Your task:
Check the three statements that follow against the article on the Energy Polarizer. For each one, answer yes or no according to whether it agrees with the article, and quote the deciding words exactly.
1. The partnership came undone in the early 1970s.
2. The inside of the device held crystals, magnets, tin foil and resin.
3. Brock won the Australian Touring Car Championship nine times.

Document segment:

┌──

The Energy Polarizer
Author
Tim Meyer
Illustrations
Nano Banana
Peter Brock was not just a racing driver. He was Peter Perfect. Brocky. The King of the Mountain. The man who turned Bathurst into personal mythology and made Holden feel less like a car company and more like a national tribe. For a generation of Australians, Brock was speed with a human face. Calm. Charismatic. A little mystical even before the crystals arrived.
Then, in the late 1980s, one of the most successful partnerships in Australian motoring history came undone over something barely larger than a cigarette packet. It was called the Energy Polarizer. A small device fitted to HDT vehicles, said to improve ride, handling, noise, fuel efficiency and overall mechanical harmony by aligning the molecules of the car. It sounded technical enough to be printed in an official brochure. It looked plausible enough to be mounted in an engine bay. And it was strange enough to make Holden engineers step back and say, absolutely not.
Inside were crystals, magnets, tin foil and resin. Outside was a sticker carrying Peter Brock’s name. Between those two things sat one of the great Australian stories of belief colliding with business. A story about a sporting hero at full altitude, a car company trying to protect its credibility, and a mysterious little box that still refuses to disappear.


The crystal energy that broke Holden
Before the Energy Polarizer, there was the myth. Brock’s relationship with Holden began in the late 1960s and became one of the defining relationships in Australian motorsport. He won Bathurst nine times. He won Sandown nine times. He won the Australian Touring Car Championship three times. His name became inseparable from Mount Panorama, from the red dust and white lines of Bathurst, from the blue-and-white blur of HDT cars moving with impossible confidence.

└──

The data:
┌──

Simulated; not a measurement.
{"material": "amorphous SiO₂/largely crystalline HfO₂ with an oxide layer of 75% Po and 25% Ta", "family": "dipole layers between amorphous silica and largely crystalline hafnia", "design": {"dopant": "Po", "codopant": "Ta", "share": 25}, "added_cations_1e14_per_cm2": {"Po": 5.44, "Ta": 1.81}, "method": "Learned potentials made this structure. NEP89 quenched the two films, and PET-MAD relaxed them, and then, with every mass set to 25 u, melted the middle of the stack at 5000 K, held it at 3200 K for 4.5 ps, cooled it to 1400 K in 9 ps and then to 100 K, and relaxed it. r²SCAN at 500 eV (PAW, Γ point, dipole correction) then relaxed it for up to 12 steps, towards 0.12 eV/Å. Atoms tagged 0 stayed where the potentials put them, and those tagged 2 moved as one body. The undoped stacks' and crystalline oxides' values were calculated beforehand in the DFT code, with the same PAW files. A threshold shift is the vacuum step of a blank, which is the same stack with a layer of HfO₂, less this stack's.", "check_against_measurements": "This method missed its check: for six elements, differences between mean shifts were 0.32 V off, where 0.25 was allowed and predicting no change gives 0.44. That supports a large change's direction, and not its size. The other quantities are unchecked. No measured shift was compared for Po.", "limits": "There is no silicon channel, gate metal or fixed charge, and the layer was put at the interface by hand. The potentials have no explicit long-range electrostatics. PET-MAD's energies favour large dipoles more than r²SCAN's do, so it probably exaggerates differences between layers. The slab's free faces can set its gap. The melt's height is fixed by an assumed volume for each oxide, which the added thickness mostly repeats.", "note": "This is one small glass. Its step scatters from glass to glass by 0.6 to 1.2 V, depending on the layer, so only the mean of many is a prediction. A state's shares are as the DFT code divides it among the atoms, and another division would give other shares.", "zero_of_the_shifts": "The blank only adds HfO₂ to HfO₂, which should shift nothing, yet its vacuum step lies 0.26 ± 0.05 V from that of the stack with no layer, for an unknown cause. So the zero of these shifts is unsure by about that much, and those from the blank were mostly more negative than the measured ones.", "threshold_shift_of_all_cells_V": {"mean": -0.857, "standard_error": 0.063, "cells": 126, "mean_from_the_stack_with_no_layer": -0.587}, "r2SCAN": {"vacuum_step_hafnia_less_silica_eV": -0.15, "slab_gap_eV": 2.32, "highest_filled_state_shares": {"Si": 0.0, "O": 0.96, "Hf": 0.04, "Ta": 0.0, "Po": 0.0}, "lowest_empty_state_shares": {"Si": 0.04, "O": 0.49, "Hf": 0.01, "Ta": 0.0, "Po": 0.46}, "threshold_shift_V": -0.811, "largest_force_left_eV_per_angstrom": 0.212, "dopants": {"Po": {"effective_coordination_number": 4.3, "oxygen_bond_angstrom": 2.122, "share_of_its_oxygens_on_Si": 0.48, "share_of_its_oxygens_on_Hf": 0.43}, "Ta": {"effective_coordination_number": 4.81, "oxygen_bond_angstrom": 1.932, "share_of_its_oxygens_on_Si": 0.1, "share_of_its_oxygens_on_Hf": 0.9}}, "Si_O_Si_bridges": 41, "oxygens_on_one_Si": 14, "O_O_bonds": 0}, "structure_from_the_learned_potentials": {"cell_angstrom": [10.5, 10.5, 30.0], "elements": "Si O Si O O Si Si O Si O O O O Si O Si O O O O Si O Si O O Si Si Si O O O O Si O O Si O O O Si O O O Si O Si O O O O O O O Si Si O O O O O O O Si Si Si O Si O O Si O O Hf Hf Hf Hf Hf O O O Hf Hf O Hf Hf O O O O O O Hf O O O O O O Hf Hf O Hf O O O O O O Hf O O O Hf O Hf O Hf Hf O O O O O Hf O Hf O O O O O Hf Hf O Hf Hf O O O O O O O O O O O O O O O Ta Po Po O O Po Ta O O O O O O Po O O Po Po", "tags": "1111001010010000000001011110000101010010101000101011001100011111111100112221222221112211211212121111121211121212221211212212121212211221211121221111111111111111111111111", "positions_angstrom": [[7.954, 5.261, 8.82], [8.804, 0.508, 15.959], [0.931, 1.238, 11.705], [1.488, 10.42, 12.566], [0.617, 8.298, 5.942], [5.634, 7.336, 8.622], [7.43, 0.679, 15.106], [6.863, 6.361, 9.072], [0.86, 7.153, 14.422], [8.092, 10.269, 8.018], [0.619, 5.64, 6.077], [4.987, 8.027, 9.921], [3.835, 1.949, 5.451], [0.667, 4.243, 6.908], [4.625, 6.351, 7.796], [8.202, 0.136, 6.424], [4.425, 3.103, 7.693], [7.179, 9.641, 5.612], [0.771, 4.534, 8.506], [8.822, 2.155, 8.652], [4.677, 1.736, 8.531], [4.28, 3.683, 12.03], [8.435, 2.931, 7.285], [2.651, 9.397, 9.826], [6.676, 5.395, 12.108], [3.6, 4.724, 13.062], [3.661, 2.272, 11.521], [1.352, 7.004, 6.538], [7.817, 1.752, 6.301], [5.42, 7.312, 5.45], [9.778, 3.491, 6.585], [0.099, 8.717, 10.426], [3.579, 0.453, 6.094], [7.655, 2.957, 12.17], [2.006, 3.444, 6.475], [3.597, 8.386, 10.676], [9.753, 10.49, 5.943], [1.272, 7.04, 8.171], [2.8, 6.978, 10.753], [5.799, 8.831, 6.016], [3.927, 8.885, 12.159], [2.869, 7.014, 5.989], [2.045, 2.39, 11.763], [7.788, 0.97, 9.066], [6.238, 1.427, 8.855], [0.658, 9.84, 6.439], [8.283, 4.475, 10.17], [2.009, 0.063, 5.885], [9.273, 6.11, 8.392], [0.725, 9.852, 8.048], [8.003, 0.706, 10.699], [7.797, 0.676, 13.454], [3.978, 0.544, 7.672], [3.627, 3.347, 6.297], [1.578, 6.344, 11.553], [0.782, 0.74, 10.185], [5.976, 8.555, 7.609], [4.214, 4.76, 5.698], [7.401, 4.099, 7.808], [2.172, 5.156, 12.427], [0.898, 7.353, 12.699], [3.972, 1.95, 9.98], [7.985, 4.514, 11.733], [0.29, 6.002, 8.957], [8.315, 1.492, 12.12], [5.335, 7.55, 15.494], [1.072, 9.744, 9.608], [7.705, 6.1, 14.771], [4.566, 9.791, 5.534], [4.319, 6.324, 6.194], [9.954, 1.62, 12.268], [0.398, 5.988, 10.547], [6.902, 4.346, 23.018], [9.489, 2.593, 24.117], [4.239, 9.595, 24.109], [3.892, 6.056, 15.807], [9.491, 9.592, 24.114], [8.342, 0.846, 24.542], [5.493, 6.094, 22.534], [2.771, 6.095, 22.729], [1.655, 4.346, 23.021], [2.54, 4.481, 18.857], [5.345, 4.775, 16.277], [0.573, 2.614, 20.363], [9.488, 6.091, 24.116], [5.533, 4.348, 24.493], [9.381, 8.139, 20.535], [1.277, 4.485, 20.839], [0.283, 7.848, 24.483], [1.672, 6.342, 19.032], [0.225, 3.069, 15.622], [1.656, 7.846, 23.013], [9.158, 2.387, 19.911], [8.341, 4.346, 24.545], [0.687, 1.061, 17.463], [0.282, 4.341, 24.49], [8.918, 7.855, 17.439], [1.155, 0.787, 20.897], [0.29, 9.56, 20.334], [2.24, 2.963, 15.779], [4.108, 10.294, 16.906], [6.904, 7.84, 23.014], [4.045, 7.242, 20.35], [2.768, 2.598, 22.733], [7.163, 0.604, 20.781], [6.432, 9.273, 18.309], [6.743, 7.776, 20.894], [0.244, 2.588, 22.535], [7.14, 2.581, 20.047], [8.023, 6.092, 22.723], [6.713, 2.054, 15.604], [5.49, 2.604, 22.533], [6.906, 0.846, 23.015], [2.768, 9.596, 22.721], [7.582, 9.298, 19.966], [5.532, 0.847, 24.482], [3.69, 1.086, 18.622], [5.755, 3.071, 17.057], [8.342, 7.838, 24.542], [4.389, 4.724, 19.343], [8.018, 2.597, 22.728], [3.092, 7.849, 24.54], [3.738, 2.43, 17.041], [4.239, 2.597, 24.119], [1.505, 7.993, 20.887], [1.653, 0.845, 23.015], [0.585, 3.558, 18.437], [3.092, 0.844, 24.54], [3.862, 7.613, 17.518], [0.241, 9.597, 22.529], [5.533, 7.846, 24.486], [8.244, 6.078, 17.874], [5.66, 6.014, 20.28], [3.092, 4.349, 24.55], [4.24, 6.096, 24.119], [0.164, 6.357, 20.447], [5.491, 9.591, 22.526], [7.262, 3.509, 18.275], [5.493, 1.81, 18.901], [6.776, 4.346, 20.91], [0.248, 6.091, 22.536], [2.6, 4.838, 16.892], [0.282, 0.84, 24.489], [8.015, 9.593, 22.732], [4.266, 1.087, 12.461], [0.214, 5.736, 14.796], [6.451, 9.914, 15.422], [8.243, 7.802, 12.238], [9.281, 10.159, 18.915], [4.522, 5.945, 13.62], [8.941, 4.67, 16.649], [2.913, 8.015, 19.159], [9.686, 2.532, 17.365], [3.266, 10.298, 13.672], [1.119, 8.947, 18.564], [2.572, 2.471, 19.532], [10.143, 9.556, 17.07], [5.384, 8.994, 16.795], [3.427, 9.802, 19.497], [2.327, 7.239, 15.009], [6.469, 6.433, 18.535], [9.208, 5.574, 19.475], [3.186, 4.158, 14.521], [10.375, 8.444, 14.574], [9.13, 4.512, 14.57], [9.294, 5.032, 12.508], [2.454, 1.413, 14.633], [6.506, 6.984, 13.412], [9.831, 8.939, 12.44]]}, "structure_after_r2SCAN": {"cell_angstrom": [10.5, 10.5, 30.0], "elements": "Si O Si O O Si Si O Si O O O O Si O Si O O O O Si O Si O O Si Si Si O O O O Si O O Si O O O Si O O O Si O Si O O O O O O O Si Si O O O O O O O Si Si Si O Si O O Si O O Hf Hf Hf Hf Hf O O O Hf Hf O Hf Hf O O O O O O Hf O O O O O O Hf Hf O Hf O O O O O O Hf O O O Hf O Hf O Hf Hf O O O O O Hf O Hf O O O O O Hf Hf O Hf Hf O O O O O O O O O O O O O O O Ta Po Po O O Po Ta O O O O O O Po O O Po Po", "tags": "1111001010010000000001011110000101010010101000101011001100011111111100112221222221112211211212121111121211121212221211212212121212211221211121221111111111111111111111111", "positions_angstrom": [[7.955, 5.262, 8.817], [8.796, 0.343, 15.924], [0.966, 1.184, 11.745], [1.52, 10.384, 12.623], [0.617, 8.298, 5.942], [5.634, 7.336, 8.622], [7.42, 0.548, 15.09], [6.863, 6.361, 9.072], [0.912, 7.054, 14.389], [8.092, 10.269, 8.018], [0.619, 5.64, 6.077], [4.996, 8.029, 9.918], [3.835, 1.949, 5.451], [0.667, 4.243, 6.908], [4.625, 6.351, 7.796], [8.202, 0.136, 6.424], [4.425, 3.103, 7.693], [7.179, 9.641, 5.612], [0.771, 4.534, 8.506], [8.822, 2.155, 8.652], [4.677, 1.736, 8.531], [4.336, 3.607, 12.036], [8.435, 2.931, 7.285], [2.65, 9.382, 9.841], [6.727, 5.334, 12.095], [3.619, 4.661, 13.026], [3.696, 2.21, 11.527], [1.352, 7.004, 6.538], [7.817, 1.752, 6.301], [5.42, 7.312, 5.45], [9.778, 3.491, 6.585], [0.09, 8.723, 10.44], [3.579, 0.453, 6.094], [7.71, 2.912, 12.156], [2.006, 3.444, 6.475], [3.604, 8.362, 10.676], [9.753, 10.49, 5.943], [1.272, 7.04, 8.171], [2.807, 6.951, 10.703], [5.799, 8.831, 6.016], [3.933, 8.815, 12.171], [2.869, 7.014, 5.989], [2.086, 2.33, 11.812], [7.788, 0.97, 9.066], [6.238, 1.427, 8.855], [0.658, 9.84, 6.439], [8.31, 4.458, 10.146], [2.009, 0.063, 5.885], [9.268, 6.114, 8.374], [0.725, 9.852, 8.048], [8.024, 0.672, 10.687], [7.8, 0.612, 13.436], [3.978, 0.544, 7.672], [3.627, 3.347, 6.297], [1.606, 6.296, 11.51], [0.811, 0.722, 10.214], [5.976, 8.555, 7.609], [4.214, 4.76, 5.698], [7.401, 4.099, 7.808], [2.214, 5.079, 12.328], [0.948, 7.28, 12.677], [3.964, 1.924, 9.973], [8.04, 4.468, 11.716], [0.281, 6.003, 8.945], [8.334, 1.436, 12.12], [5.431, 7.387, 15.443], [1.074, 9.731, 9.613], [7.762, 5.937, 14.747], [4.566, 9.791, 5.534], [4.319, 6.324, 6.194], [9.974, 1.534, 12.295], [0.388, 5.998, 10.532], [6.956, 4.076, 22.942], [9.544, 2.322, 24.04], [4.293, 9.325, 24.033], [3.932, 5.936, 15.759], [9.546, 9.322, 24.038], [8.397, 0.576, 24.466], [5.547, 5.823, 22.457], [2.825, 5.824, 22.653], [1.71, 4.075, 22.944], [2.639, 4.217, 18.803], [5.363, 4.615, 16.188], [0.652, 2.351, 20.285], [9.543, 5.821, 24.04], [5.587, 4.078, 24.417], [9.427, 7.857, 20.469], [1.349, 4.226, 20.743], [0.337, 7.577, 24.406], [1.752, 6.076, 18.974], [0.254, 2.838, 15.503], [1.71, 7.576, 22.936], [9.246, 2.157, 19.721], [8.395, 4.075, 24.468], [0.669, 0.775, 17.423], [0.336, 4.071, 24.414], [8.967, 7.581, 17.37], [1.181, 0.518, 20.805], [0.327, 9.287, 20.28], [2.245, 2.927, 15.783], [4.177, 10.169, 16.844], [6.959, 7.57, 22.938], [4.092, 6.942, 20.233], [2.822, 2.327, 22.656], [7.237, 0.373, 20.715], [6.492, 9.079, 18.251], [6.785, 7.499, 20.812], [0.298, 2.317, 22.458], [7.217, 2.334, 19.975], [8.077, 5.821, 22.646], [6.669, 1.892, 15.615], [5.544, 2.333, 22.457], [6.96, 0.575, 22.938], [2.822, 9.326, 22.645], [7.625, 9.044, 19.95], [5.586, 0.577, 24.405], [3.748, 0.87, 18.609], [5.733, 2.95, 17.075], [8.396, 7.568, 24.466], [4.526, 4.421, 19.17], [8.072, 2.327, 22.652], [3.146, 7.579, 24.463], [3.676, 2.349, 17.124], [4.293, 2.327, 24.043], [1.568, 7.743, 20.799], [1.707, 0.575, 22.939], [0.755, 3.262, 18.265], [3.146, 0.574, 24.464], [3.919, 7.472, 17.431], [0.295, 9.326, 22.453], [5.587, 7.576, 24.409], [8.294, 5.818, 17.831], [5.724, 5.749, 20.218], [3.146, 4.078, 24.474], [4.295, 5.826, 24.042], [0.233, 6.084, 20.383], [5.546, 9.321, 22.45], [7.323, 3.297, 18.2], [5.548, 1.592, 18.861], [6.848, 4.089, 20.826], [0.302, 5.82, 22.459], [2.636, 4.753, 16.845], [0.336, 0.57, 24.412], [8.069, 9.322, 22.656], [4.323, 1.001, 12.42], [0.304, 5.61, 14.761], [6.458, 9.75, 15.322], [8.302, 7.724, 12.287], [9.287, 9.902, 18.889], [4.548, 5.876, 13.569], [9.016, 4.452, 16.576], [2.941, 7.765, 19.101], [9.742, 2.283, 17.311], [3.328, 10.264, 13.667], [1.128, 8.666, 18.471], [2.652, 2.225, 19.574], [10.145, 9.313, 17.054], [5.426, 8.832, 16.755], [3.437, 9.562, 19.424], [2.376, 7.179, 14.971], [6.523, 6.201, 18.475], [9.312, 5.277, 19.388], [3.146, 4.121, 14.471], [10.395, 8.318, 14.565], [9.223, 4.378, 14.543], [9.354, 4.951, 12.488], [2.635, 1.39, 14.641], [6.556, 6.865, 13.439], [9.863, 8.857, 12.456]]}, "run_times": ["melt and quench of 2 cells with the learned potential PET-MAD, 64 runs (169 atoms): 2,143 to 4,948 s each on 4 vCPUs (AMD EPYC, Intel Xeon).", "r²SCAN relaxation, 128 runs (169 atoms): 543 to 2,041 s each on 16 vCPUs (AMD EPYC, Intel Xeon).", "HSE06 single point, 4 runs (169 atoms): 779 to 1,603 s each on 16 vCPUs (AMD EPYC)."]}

└──
┌──

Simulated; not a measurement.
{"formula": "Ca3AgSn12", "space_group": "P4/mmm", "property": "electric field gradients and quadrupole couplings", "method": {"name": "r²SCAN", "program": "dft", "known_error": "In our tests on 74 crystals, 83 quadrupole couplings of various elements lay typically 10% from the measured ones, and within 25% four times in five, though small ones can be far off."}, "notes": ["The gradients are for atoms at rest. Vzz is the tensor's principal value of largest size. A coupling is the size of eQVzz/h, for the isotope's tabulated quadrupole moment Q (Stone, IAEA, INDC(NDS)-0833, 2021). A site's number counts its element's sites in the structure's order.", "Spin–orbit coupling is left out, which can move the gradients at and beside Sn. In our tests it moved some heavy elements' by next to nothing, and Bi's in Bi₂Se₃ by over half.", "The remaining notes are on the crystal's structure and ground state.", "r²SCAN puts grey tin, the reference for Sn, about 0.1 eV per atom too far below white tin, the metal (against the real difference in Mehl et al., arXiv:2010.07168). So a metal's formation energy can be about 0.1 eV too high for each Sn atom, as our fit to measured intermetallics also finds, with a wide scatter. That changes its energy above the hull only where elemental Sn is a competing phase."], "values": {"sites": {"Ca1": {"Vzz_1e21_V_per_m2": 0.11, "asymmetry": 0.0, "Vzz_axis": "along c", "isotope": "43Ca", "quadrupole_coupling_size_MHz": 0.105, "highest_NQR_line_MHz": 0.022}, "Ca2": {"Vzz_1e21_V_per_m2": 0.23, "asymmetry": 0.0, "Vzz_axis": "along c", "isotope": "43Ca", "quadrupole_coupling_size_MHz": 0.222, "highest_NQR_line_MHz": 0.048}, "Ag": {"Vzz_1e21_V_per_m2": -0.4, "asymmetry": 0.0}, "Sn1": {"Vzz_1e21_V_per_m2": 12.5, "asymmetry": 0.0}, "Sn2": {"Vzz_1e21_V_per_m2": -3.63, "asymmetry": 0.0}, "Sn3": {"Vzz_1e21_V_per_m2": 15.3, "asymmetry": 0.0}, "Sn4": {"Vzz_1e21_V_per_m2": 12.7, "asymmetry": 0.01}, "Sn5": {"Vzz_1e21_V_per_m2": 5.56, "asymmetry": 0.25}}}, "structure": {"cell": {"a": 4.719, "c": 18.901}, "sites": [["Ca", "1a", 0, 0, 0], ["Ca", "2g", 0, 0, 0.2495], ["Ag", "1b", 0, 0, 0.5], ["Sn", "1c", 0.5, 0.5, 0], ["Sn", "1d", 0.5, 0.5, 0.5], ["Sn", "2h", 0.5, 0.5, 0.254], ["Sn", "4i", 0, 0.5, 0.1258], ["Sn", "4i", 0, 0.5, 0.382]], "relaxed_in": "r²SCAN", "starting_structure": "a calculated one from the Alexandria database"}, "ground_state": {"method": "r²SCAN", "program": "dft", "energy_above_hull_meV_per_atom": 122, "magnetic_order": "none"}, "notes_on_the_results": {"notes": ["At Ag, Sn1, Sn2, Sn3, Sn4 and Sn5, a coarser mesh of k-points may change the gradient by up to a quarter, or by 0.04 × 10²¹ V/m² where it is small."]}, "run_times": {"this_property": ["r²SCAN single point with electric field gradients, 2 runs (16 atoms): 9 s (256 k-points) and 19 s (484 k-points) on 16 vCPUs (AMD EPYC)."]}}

└──

Response area:
1. No: "in the late 1980s, one of the most successful partnerships in Australian motoring history came undone"
2. Yes: "Inside were crystals, magnets, tin foil and resin."
3. No: "He won the Australian Touring Car Championship three times."